Trying to take it all in stride...

Evan didn't eat well Monday or Tuesday at daycare.  I worried.  But thankfully, today he ate better, and got in about 10 ounces while he was there (yesterday he maxed out at 6).  He does eat, they say, two or three tablespoons of solids twice a day, so I guess he is getting enough food.  I just worry he is going to get dehydrated.  But, doctor says not to worry about that unless he is lethargic, not having wet diapers, etc., which he is definately NOT - Very active, they say he is extremely happy and playful at daycare, very social and wants to laugh at all the other kids, and stuff like that. 

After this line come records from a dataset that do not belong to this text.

Machine-learning estimates for possibly hypothetical materials (not calculations).

- tetragonal MgZnTe$_{2}$ (magnesium zinc telluride) [P-42$_{1}$m, No. 113]: ML-r2SCAN+rVV10 formation energy per atom -0.7 eV/atom
- Ti$_{2}$Ga/Cd$_{2}$SeTe(110): ML-r2SCAN with HSE06 band edges (remark: this method failed a lab check) Schottky barrier to the conduction band -0.4 eV
- perovskite GdGaO$_{3}$(100) with a cubic CoSi(110) overlayer: ML-r2SCAN+rVV10 with HSE06 band edges (remark: this method failed a lab check; 4f levels left out) Schottky barrier to the conduction band 1.8 eV
- orthorhombic Cs$_{2}$Ca$_{3}$Nb$_{6}$I$_{4}$O$_{22}$ [Pnna, No. 52], nitrogen dopant on an oxygen site (NO), in the growth that favours it most: ML-r2SCAN with HSE06 band edges (remark: further charges may be stable) formation energy ΔE$_{f}$ with the Fermi level at the center of the bandgap 3.5 eV
- monoclinic FePS [P2$_{1}$/c, No. 14], interstitial hydrogen ($\mathrm{H_{i}}$): ML-r2SCAN with HSE06 band edges (remark: further charges may be stable) charge-state transition level (+1/0) referenced to the VBM 1.0 eV
- monoclinic Ba$_{3}$Sr$_{6}$Sc$_{4}$In$_{8}$O$_{27}$ [C2, No. 5]: ML-HSE optical permittivity ε$_{opt}$ 3.9
- amorphous Ca51Al39H10 at 2.081 g/cm³: ML-r2SCAN+rVV10 (remark: a learned potential made the glass) formation energy E$_{f}$ -0.1 eV/atom
- Ti5Ge3 on 6H-SiC(000-1): ML-r²SCAN interface energy E$_{int}$ 2.0 J/m²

I keep thinking of A Christmas Story (the movie), and the part where Ralphie says, "Every family has a kid that won't eat.  My brother Randy hadn't eaten a full meal in years..."  Or something like that, and then the mom makes Randy eat  his mashed potatoes like a pig. 

I guess Evan is our kid that won't eat.  And going from a Nathan, to an Evan, is kind of stressing me out.  I keep thinking, "you need to eat more.  you need to eat more.  come on, just eat some more!"  Clearly I am my mother's daughter. 

Nathan is at Grandma's, so I am going to spend the next half hour cleaning after this, followed by making myself some dinner, and then it's time for Evan to go to bed.  I am trying to get him on a schedule where 7PM is his bedtime so he is at least getting around 11 or 12 hours a night...especially since the napping at daycare seems nonexistent at the moment!

Then Nathan will be home around 8...and lately I just lay in bed with him, thinking I will just stay for a few minutes,and then two hours later I wake up, all groggy and confused with a foot in my face. 

Such is life I guess.  Taking it in stride.